As an alternative, some microcontrollers include a PWM (pulse-width-modulated) output. You can minimize the number of required I/O lines by using the PWM output to drive National Semiconductor's LM3914 bar-graph-display-driver circuit or an equivalent. In operation, the microcontroller's program adjusts the PWM output's pulse width such that the average voltage that feeds to the LM3914 circuit illuminates the required number of bars in the display.

Microcontroller's Single I/O-Port Line Drives a Bar-Graph Display

The design in Figure 1 obviates the shortcomings of these approaches and uses only one port line to drive an eight-segment bar graph.
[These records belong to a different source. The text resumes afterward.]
Estimates, from a fitted model

Columns: ML-estimated Hill shear modulus [GPa]; ML-estimated polycrystalline bulk modulus [GPa]
Sc₂V₅C₃ (R3̄m) 90 170
PB₃ (Imma) 157 150
SiMo₂C (P6₃/mmc) 121 250
Au₃Pt₂ 45.2 210
Dy₂P₃Ru 71 120
NbC₀.₈₆₇₆N₀.₀₉₆₄ 184 290
ScAlRu₄C₄ 100 240
Mg₂Si₀.₉Ge₀.₁ 47.6 55
Hf₀.₉₅Zr₀.₀₅ 54 110
Dy₀.₉La₀.₁Cd₃ 27.8 63
Ti0.04Zr0.96C0.967 167 220
MnNi₂ 78 150
ScTm₂Ge₃ 56 90
Hg0.2Cd0.8S 17.4 59
Ti3Ga0.825N0.275C1.8 134 190
InAl₃P₄ 43.4 80
C2O2NBr 5.00 7.8
Li₄Be₂Ge₃O₁₀ 55 90
CaSi₃O₇ 67 140
V₀.₇Rh₀.₃B₂ 183 250
Cu₂RhF₇ 24.9 55
Cu4WO7 47.5 120
Hf₃AlC 96 140
Ba₀.₉₂Ni₄Sb₈.₄Sn₃.₆ (Im3̄) 43.3 78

In0.625Ga0.375As0.3125Sb0.6875/AlAs0.375Sb0.625 on AlSb(001) by ML-HSE06 + SOC (remark: this method failed a lab check) => band offset VBM(first layer) − VBM(second layer) 0.42 eV
interface of Zn0.6875Mg0.3125O with Ga0.875Al0.125N, coherently strained to (10−10)-oriented ZnO by ML-HSE06 + SOC (remark: this method failed a lab check) => band offset VBM(first layer) − VBM(second layer) -0.20 eV
Al0.5Ga0.5As0.6875Sb0.3125/In0.625Al0.25Ga0.125As0.5625Sb0.4375 on GaSb(001) by ML-HSE06 + SOC (remark: this method failed a lab check) => band offset VBM(first layer) − VBM(second layer) 0.02 eV
interface of Ge0.3125Si0.6875 with Ge0.21875Si0.78125, coherently strained to (110)-oriented Ge by ML-HSE06 + SOC (remark: this method failed a lab check) => band offset VBM(first layer) − VBM(second layer) 0.05 eV
In0.375Ga0.625P0.5Sb0.5/AlAs0.3125Sb0.6875 on ZnSe0.3125Te0.6875(110) by ML-HSE06 + SOC (remark: this method failed a lab check) => band offset VBM(first layer) − VBM(second layer) 0.12 eV
interface of Al0.25Ga0.75P0.1875Sb0.8125 with InAs, coherently strained to (001)-oriented InAs by ML-HSE06 + SOC (remark: this method failed a lab check) => band offset VBM(first layer) − VBM(second layer) 0.43 eV
In0.1875Ga0.8125As0.625Sb0.375/Al0.3125Ga0.6875As0.75Sb0.25 on GaAs(001) by ML-HSE06 + SOC (remark: this method failed a lab check) => band offset VBM(first layer) − VBM(second layer) 0.39 eV
interface of In0.1875Al0.125Ga0.6875As with Al0.5625In0.4375As, coherently strained to (001)-oriented InP by ML-HSE06 + SOC (remark: this method failed a lab check) => band offset VBM(first layer) − VBM(second layer) 0.34 eV
interface of In0.75Al0.25As0.375Sb0.625 with AlSb, coherently strained to (001)-oriented GaSb by ML-HSE06 + SOC (remark: this method failed a lab check) => band offset VBM(first layer) − VBM(second layer) 0.25 eV
interface of GaSb with Mg0.6875Hg0.3125Se, coherently strained to (001)-oriented GaSb by ML-HSE06 + SOC (remark: this method failed a lab check) => band offset VBM(first layer) − VBM(second layer) 1.60 eV
Hg0.375Zn0.625S/In0.3125Ga0.6875As on Hg0.1875Cd0.8125S(001) by ML-HSE06 + SOC (remark: this method failed a lab check) => band offset VBM(first layer) − VBM(second layer) -0.89 eV
interface of In0.625Ga0.375As0.375P0.625 with In0.5Al0.3125Ga0.1875As, coherently strained to (110)-oriented GaSb by ML-HSE06 + SOC (remark: this method failed a lab check) => band offset VBM(first layer) − VBM(second layer) 0.00 eV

# ML estimates for materials that may not exist (not calculations)

With ML-r2SCAN+U, we obtain for CdMn3Si2O8 (P3m1) an effective mass of holes of 6.3 m_e. Calculations on RbTa8Ru8W6 (Amm2) with ML-r²SCAN yield a plasma frequency of 2.90 eV. With ML-r2SCAN+rVV10, we obtain for amorphous Hf0.62Sc0.33Al0.05O1.27N0.36 (remark: a learned potential made the glass) a formation energy of -3.27 eV atom⁻¹. With ML-r²SCAN, we obtain for Na2Cr2SiS6 (C2/m) an average electron effective mass of 2.57 m_e. Calculations on CsLi2Mn2F7 (P21) with ML-r2SCAN+U yield an estimated bandgap energy of 3.99 eV. With ML-r²SCAN, we obtain for BaAu2Zn6 (P4/mmm) a plasma frequency of 6.01 eV. Calculations on WFe6Al5 (Cmmm) with ML-r2SCAN, quasi-harmonic to first order yield a mean linear thermal expansion coefficient at 300 K from r2SCAN of 10.2 ×10⁻⁶ K⁻¹. Calculations on amorphous Si62Al31Co7 oxide with an ML model of a learned potential yield a density ρ of 2.40 g/cc. Calculations on amorphous Te70Sb26As4 with ML-r2SCAN+rVV10 (remark: a learned potential made the glass) yield a density ρ of 5.85 g/cc. With an ML model of the study of adsorption in HSE06+D4 (starting from r2SCAN+rVV10's structures), we obtain for the (001) surface of Rh2GeSe (Pmn2_1) a HSE06-D4 Ead of O of 1.43 eV. With ML-r²SCAN, we obtain for the CrFe/a-HfO2 interface, with 7 O/nm² at the interface (remark: a learned potential made the glass) an ideal work of separation with unrelaxed surfaces of 2.75 J/m^2. With ML-r2SCAN with HSE06 band edges, we obtain for Mg2La on GaAs(001) (remark: this method failed a lab check) an n-type Schottky barrier of 0.28 eV.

Q: What does ML-r2SCAN+rVV10 give for SrAgN (strontium silver nitride) (space group C2/m)?
A: The elastic modulus c11 is 85 GPa.

Task: estimate the ML-r2SCAN+rVV10 result for Ca₃Ce₂ThAs₆ (calcium cerium thorium arsenide) (space group C2/m).
Answer: estimated minimum direct band gap 0.78 eV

compound & functional & Gibbs free energy of grain boundary segregation [eV] \\
\hline
Li-doped Pt at 800 K & ML-r2SCAN & 0.03 \\
Cr-doped Mo at 900 K & ML-r2SCAN & -0.37 \\
F-doped Ag at 550 K & ML-r2SCAN & -0.62 \\
Co-doped Rh at 600 K & ML-r2SCAN & -0.18 \\
Ru-doped Mo at 800 K & ML-r2SCAN & -0.93 \\
O-doped Al at 400 K & ML-r2SCAN & -0.37 \\
Ba in Ru at 750 K & ML-r2SCAN & -1.90 \\
Br in hcp Co at 900 K & ML-r2SCAN & -1.08 \\
La in an hcp Co matrix (T = 700 K) & ML-r2SCAN & -1.80 \\
K-doped Ru at 700 K & ML-r2SCAN & -1.71 \\
Co-doped Mo at 500 K & ML-r2SCAN & -1.07 \\
Al-doped Au at 600 K & ML-r2SCAN & -0.29 \\
Au-doped Al at 650 K & ML-r2SCAN & -0.44 \\
H in an hcp Co matrix (T = 900 K) & ML-r2SCAN & -0.16 \\
In in Ag at 850 K & ML-r2SCAN & -0.11 \\
Re-doped Cu at 900 K & ML-r2SCAN & -0.26 \\
Ga-doped Al at 750 K & ML-r2SCAN & -0.24 \\
Rh-doped Cu at 650 K & ML-r2SCAN & -0.13 \\
O in Co at 550 K & ML-r2SCAN & -1.04 \\
Ga-doped Al at 550 K & ML-r2SCAN & -0.23 \\
Mn-doped Al at 550 K & ML-r2SCAN & -0.10 \\
Ta-doped Ti at 600 K & ML-r2SCAN & -0.21 \\
H-doped Ir at 900 K & ML-r2SCAN & -0.53 \\
B in Mo at 900 K & ML-r2SCAN & -2.89 \\
S in an hcp Co matrix (T = 500 K) & ML-r2SCAN & -0.98 \\
Cd in Ni at 900 K & ML-r2SCAN & -0.72 \\
Li-doped Pt at 500 K & ML-r2SCAN & 0.00 \\
Br in an hcp Co matrix (T = 500 K) & ML-r2SCAN & -1.13 \\
Ir-doped Ni at 750 K & ML-r2SCAN & -0.21 \\
Hg-doped Al at 550 K & ML-r2SCAN & -0.44 \\
La-doped Ta at 750 K & ML-r2SCAN & -1.32 \\
Ti-doped Au at 600 K & ML-r2SCAN & -0.13 \\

Estimates from a network trained on simulations for real and hypothetical materials (not first-principles results)

Be1 O2 Sr1 (space group P3121) by ML-r²SCAN → static relative permittivity 10
AlInAg2S2O2 (space group P21) by ML-r²SCAN → static relative permittivity 11
Zn4MnTe4Se (space group I-4) by ML-r2SCAN+rVV10 and PBEsol+U → static relative permittivity 11
ZnInAlTe2Se2 (space group P1) by ML-r2SCAN and r2SCAN+rVV10 → static relative permittivity 10
Dy1 N2 O5 Pb1 Pr2 Si2 (space group P-1) by ML-r²SCAN → static relative permittivity 19
strontium difluoride (SrF2) (space group I41/amd) by ML-r²SCAN → static relative permittivity 6.3
Ca1 Se2 (space group I4/mcm) by ML-r2SCAN and r2SCAN+rVV10 → static relative permittivity 12
Rb2Pd(BrO3)6 (space group R-3) by ML-r2SCAN+U and HSE06 → static relative permittivity 7
CsTaO3 (space group Cc) by ML-r²SCAN → static relative permittivity 32
Sb2Te2S (space group Cmme) by ML-r2SCAN+rVV10 → static relative permittivity 181
GdAlO3 (space group Imma) by ML-r²SCAN → static relative permittivity 25
K1 Na1 O5 Pr1 Ta1 (space group P4/nmm) by ML-r2SCAN and HSE06 → static relative permittivity 12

Machine-learning estimates for known or invented materials (not simulated directly):

We ran ML-DFT (r2SCAN) on monoclinic Ac₂Cd₂O₅ in C2/c, No. 15 and found that its bulk modulus is 106 GPa.

When a neutral Te vacancy in Ga2Hg3Te2Se4 in R3 (Te-rich) is calculated with ML-r2SCAN+rVV10, the formation energy is 1.44 eV.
| Formula | Method | Remark | Energy of formation per atom [eV per atom] |
|---|---|---|---|
| As14Se45S41 glass | ML-r2SCAN+D3 | a learned potential made the glass | 0.1 |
ML estimates (not first-principles results).

## calcium iron tantalum oxide Ca3FeTa2O9 [C2/m]
ML-r²SCAN+U results
formation energy: -3.16 eV/atom

## mercury beryllium telluride HgBe7Te8 [P3m1], H in an interstitial position (H_{i})
an ML model of the study of a defect (r²SCAN+rVV10, against HSE06's band edges) results
remark: further charges may be stable
E_f(defect) at EF = (EV + EC)/2 for the most favorable chemical potentials: 1.37 eV

## Ga4Ge4TeSe2S [Cm], antisite Ga on the S sublattice (Ga_{S})
ML-DD-RSH-CAM results
remark: further charges may be stable
(0/1-) defect level above the top of the valence band: 0.53 eV

## BaTi5O11 [P21/c], interstitial H
an ML model of the study of a defect (r²SCAN, against HSE06's band edges, with one trapped carrier's self-interaction removed) results
remark: further charges may be stable
E_f(defect) at EF = (EV + EC)/2 for the most favorable chemical potentials: -0.38 eV

## Gd3Ge4BiO14 [C2/m], (110) facet
an ML model of the study of adsorption in HSE06+D4 (starting from r²SCAN+rVV10's structures) results
E_ads of CO (HSE06+D4): -0.64 eV

## EuCaAgSn intermetallic [F-43m]
ML-r2SCAN results
estimated electronic band gap: 0.00 eV

## lanthanum chromium titanium oxide LaCr3Ti4O12 [Im-3]
ML-r²SCAN+U results
remark: without LO-TO splitting
highest phonon wavenumber at q = 0 (without LO–TO splitting): 673 cm⁻¹

## ScAu/c-BN (001) Schottky junction
ML-r2SCAN results
interfacial energy per unit area (γ_int): 2.01 J m⁻²

## YbInO3 [Pnma]
ML-r2SCAN results
me*: 25.2 mₑ

## strontium yttrium silver sulfide Sr2YAg5S6 [C2/m]
ML-r2SCAN results
G: 22.6 GPa

## magnesium hafnium niobium nitride Mg3HfNb3N8 [R-3m]
ML-r2SCAN results
Drude plasma frequency: 3.05 eV

## amorphous SiO2/HfO2 with a mixed-oxide dipole layer (75% Dy, 25% Ce)
ML-r2SCAN results
remark: a learned potential made the glass; this method failed a lab check; the HfO2 is largely crystalline
threshold-voltage change (ΔVTH): -0.437 V

## MnNdPS [P4/nmm]
ML-HSE06 results
remark: 4f levels left out
estimated electronic band gap: 0.79 eV

## BaTiO3/K0.5Ag0.5NbO3 on Sr0.5Pb0.5Sn0.75Ti0.25O3(001)
an ML model of a dielectric-dependent hybrid+SOC results
remark: this method failed a lab check
conduction band offset of K0.5Ag0.5NbO3 with respect to BaTiO3: -0.36 eV

## KGaCr2O8 [C2/m], interstitial O
ML-r²SCAN with HSE06 band edges results
remark: further charges may be stable
(0/1-) defect level above the top of the valence band: 3.09 eV

## Ni2B/CdZnTe2 (001) Schottky junction
ML-r2SCAN results
interfacial energy per unit area (γ_int): 1.43 J m⁻²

This design does not use a PWM output and hence can apply to any microcontroller. Referring to the timing diagram in Figure 2, whenever the bar-graph display requires an update, the microcontroller's software delivers a pulse train through its output port. The first pulse comprises a pulse of width T1 that's longer than the width of the pulse T2, which triggering monostable IC1, a 74123 or equivalent, produces. You apply both pulses to IC3, a 7400 or equivalent NAND gate, which together with IC1 forms a long-pulse detector. Use the equation in IC1's data sheet to select values for C1 and R1 that yield a value of approximately 1.5 msec for T2's output pulse. Typical widths for T1 and T3 are 3 and 1 msec, respectively.

The output pulse from IC3 goes low for a duration of T1–T2, and this pulse clears IC2, an 8-bit serial-in parallel-out shift register, which forces all of IC2's outputs to go low and lights all segments of the bar-graph array (LED1 to LED8).

To light N segments of the bar-graph array, the microcontroller immediately sends a serial train of (8–N) pulses of width T3 through the output-port line. Because the width of these pulses is less than T2, NAND gate IC3's output always remains high and thus does not clear the shift register. The rising edge of each of the microcontroller's output pulses loads a high to one of IC2's outputs.

Microcontroller's Single I/O-Port Line Drives a Bar-Graph Display

Note that shift register IC2's QA output connects to the bar graph's most significant segment. Hence, the first pulse switches off the most significant segment. Starting with the most significant segment, for (8–N) pulses, 8–N segments switch off, and N segments beginning with the least significant segment remain lighted. Using this reverse logic takes advantage of the shift register's outputs' ability to sink more current than they can source—8 versus 0.4 mA, respectively, and thus produce a brighter bar-graph display without adding output buffers. Figure 2 shows a sample timing diagram that lights five of eight display segments.

If a second output-port line is available, you can omit using monostable multivibrator IC1 and NAND gate IC3 and use the second port to clear the shift register by outputting a zero whenever the bar graph requires an update. To obtain finer resolution, you can add segments to the bar graph by cascading additional shift registers. To light N segments of a display that is M segments long, the first output port sends M–N pulses to the shift register's clock input.

This design lends itself well to situations in which unused I/O-port lines are at a premium, as is the case for microcontrollers with reduced pin counts, or if you need to retrofit a bar-graph display by adding a daughterboard to a design.